**WORK TO BE COMPLETED**
Using the reviews for "Princess,Ninja,Hero" below, answer each of these:
(a) Which chapter did alberto4395 review, and on what date?
(b) What does flutekitty say needs to be worked on?
(c) According to the TwoTails review of chapter 5, what had been said about Sheik back in chapter 3?

**DOCUMENT EXTRACT**
Reviews for Princess,Ninja,Hero
TwoTails chapter 6 . 6/12/2008
Hey INUGIRL! Fight scenes - my favorite. I found it kind of funny that you could have them fighting amongst themselves while facing enemies, but since there were so many Brawlers there, they must have had things under control. Keep up the good work!
alberto4395 chapter 8 . 6/12/2008
this chapter was awsome!

link and shiek finally admitted they love each other.

now everyones happy,even lucario!

i hope the next chapters are just as good.

good luck in writing the next chapters.
flutekitty chapter 3 . 6/11/2008
So Flame Rising strikes again. I thought that jerk didn't mess around in the SSB section anymore. Don't worry about him he flames everyone. He's not a very mature person, and I think he only does for attention. So don't sweat about it, everybody's been flamed once or twice on .

Now on to the reviewng. It's a pretty good story plot wise, but you need to really work on your grammar.

EX: Sheik walked over to roof’s rails and lean her back on it. The wind blow at them and the sweet scent of flowers from the garden is in the air. Finally, Sheik spoke.

You should try to avoid using script like writing. Like the ex above. Try somthing like this:

EX: Sheik walked over to the roof's rails and leaned her back against it. The wind blew at them and the sweet scent of flowers ,from the garden, was in the air. Sheik finally decided to speak.

I don't know if this will help you out any. In case you haven't noticed I'm not that good at giving advice. So I'd recommend reading some of the older Authors stories on here. Well I hope you have good luck on your story!

princessxkat chapter 3 . 6/11/2008
good job helen! loving the stories!
TwoTails chapter 5 . 6/11/2008
Hey INUGIRL! Good job again, your grammar improves with each chapter! One thing I did notice, you had Sheik in some clothes other than her regular outfit, when back in chapter 3, you said she had no other clothes. So make sure you remember the details of your previous chapters as you keep writing. Other than that, this fic of yours is getting frisky! I like it! Keep going!

**GIVEN DATA**
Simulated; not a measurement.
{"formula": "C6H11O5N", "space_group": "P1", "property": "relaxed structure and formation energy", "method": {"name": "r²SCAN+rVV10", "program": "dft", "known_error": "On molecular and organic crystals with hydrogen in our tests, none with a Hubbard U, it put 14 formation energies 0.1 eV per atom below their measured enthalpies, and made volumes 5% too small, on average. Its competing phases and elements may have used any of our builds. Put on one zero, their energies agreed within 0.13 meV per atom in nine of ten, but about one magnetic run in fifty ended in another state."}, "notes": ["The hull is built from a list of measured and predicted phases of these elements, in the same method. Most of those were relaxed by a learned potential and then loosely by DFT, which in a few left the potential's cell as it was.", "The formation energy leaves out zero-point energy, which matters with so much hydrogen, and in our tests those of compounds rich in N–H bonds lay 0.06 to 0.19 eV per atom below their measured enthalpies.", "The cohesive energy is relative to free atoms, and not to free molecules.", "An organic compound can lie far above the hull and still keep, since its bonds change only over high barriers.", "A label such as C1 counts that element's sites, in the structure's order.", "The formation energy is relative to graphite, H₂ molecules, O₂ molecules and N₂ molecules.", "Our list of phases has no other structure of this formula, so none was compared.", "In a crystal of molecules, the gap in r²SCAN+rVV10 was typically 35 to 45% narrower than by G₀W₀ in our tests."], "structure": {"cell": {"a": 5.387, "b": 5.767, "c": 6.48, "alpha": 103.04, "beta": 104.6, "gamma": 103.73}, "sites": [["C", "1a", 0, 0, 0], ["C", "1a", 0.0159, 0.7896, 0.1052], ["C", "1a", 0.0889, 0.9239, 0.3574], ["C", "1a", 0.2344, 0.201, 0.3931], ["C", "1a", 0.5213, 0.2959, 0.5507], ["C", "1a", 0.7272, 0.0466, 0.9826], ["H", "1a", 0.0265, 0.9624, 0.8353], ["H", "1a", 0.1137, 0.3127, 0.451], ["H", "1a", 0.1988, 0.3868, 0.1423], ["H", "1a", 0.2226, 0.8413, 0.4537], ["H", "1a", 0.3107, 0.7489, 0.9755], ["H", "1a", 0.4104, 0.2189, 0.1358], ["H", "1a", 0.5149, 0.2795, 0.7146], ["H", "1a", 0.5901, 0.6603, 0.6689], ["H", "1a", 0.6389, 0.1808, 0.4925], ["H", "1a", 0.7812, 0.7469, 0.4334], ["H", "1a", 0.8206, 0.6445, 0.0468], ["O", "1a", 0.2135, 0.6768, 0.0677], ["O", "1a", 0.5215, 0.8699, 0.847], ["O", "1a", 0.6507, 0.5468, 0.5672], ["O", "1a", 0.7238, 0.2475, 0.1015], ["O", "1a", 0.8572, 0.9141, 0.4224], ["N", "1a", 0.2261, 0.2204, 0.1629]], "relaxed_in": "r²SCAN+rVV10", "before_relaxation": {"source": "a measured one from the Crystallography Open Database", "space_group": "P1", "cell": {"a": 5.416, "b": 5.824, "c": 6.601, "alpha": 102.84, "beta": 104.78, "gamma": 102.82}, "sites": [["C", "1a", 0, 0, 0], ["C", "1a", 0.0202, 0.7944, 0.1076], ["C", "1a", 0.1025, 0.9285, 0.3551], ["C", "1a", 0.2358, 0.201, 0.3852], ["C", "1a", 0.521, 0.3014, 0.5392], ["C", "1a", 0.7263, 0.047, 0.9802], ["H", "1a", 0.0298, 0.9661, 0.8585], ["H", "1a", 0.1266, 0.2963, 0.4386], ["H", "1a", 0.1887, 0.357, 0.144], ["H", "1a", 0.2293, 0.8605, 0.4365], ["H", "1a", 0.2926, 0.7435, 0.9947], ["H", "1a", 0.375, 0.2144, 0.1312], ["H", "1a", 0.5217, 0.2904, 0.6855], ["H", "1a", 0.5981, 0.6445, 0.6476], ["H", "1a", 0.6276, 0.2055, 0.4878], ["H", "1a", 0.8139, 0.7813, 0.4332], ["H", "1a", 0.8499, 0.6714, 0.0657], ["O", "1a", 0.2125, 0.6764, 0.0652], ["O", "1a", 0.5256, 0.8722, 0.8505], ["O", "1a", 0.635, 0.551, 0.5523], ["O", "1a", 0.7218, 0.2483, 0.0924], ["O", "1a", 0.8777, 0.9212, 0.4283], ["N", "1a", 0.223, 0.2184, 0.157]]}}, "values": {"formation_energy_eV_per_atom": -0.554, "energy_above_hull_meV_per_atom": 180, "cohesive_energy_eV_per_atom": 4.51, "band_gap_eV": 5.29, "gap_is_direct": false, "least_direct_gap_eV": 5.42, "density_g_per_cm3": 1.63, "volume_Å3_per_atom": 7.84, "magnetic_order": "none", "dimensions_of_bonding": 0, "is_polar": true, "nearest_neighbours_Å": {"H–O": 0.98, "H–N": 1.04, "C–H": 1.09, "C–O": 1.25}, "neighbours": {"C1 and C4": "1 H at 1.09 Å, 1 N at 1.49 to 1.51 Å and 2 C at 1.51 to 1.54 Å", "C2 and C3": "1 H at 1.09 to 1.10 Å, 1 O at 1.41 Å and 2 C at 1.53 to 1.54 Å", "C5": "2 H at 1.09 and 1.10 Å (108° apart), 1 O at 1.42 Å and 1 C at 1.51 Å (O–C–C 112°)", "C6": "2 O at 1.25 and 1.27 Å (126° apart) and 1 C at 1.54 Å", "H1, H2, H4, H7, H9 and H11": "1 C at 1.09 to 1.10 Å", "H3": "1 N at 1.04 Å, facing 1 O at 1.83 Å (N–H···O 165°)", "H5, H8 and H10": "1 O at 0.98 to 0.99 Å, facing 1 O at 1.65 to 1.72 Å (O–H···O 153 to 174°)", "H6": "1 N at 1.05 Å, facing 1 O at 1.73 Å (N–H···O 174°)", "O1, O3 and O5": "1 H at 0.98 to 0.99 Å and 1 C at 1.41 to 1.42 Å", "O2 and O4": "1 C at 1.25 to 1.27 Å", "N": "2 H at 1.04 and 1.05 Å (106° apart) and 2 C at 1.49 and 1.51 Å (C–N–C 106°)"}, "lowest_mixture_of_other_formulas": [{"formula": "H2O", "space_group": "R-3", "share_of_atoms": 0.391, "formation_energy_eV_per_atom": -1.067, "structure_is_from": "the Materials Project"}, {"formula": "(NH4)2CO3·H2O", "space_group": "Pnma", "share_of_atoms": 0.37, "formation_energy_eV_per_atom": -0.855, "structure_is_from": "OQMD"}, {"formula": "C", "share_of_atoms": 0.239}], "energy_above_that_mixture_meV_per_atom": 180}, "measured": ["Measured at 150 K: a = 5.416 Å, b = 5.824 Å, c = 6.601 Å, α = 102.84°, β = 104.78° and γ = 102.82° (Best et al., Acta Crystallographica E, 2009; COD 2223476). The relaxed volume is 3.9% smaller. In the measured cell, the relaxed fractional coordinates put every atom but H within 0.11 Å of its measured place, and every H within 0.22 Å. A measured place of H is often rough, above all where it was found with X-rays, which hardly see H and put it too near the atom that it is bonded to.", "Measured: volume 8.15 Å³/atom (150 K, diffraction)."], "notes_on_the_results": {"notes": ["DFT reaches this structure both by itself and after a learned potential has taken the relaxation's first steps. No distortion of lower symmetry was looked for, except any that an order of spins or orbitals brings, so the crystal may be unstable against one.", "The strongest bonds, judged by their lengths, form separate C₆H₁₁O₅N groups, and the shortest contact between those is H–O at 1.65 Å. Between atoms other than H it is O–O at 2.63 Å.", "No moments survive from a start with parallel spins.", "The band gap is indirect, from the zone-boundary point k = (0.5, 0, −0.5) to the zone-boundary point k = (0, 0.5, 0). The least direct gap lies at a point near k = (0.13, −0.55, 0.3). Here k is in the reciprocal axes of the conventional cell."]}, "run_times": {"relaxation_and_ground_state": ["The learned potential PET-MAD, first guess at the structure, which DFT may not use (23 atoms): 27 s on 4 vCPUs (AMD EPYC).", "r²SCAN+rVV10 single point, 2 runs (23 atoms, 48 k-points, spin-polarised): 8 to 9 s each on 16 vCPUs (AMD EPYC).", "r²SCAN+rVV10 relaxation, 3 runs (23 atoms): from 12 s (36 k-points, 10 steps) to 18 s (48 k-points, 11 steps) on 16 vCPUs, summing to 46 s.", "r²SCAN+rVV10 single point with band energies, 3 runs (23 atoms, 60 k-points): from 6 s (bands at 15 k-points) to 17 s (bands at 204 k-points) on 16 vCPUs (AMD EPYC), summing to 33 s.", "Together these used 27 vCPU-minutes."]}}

**ANSWER FOR THIS EXERCISE**
(a) Chapter 8, on 6/12/2008.
(b) The writer's grammar.
(c) That she had no other clothes.